### QUESTIONS
- 1) Does the passage on network observability with New Relic below agree with each of these statements? Reply yes or no for (a), (b) and (c), and quote the words that decide it.
(a) ktranslate was first developed by New Relic.
(b) By default, metrics are polled every 60 seconds.
(c) ktranslate can run only as a Docker container.
- 2) According to the passage on network observability with New Relic, which three kinds of data does NPM pull from network gear?

### GIVEN PASSAGE
------------------------------------------------------------------------
Network Observability with New Relic
Application teams have had rich observability for years — traces, metrics, logs, dashboards. Network teams, meanwhile, are often still staring at per-device web UIs and CLI output. New Relic Network Performance Monitoring (NPM) closes that gap: it pulls SNMP metrics, flow records, and syslog from your network gear into the same platform where your application telemetry already lives, so you can answer "is it the network or the app?" with data instead of finger-pointing.
This guide covers how NPM works, how to deploy the ktranslate collector, and the queries and alerts I actually use day to day monitoring campus switches and SD-WAN appliances.
Architecture: How ktranslate Works
New Relic's network monitoring is built on ktranslate, an open-source collector originally developed by Kentik. It runs as a Docker container (or Podman, or a Linux service) inside your network and does three jobs:
- SNMP polling — walks your devices on an interval (default 60s for metrics, 30m for metadata like interface names) and ships the results to New Relic as dimensional metrics.
------------------------------------------------------------------------
### RECORD EXTRACTS
DFT results

When ordered Hf0.5Ti1.5N [Amm2, No. 38] (elements: metals) is calculated with r²SCAN, the energy of the cheapest swap of two unlike atoms is 0.01 eV.
When Hf2ZrSi2 [Cmmm] is calculated with r²SCAN, the calculated band gap is 0.00 eV.
We ran r2SCANh, of the electrons alone, at long wavelengths on BaAl(BO3)F2 [P-62c, No. 190] and found that its birefringence is 0.037 and its refractive index is 1.617.
When the strontium rhodium boride SrRh2B2 [I4/mmm, No. 139] is calculated with r²SCAN, the formation energy is -0.61 eV per atom.
We ran r2SCAN+rVV10 on the yttrium indium selenide Y5InSe4 [I4/m, No. 87] and found that its density is 5.83 g/cm³, its energy above competing phases is 0 meV/atom, its cohesive energy is 5.29 eV/atom and its states at Fermi level is 0.32 per eV per atom.
We ran HSE06+D3 on SiSeS [P2_1/c, No. 14] and found that its calculated least direct gap is 3.56 eV, its density is 3.23 g/cm³ and its energy above competing phases is 7 meV/atom. Experiment gives SiSeS (phase not stated) a density of 2.67 g/cm³ (orthorhombic, shock-synthesised, X-ray density).
When the sodium yttrium fluoride NaY2F7 [R-3m, No. 166] is calculated with HSE06, on the structure from r2SCAN, the electronic permittivity in HSE06 is 2.12.
We ran Boltzmann equation in the hybrid HSE06 on BaCu(PO4)F [P2_12_12_1, No. 19] (temperature: 300) and found that its mean width of the phonons, as a share of their frequency, at 300 K by the Boltzmann equation in HSE06 is 3.78 % and its share of the lattice thermal conductivity that is tunnelling between modes at 300 K by the Boltzmann equation in HSE06 is 28.94 %.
------------------------------------------------------------------------
### ANSWERS TO THE TASKS
- 1)
(a) No: "originally developed by Kentik"
(b) Yes: "default 60s for metrics"
(c) No: "It runs as a Docker container (or Podman, or a Linux service)"

- 2) SNMP metrics, flow records, and syslog.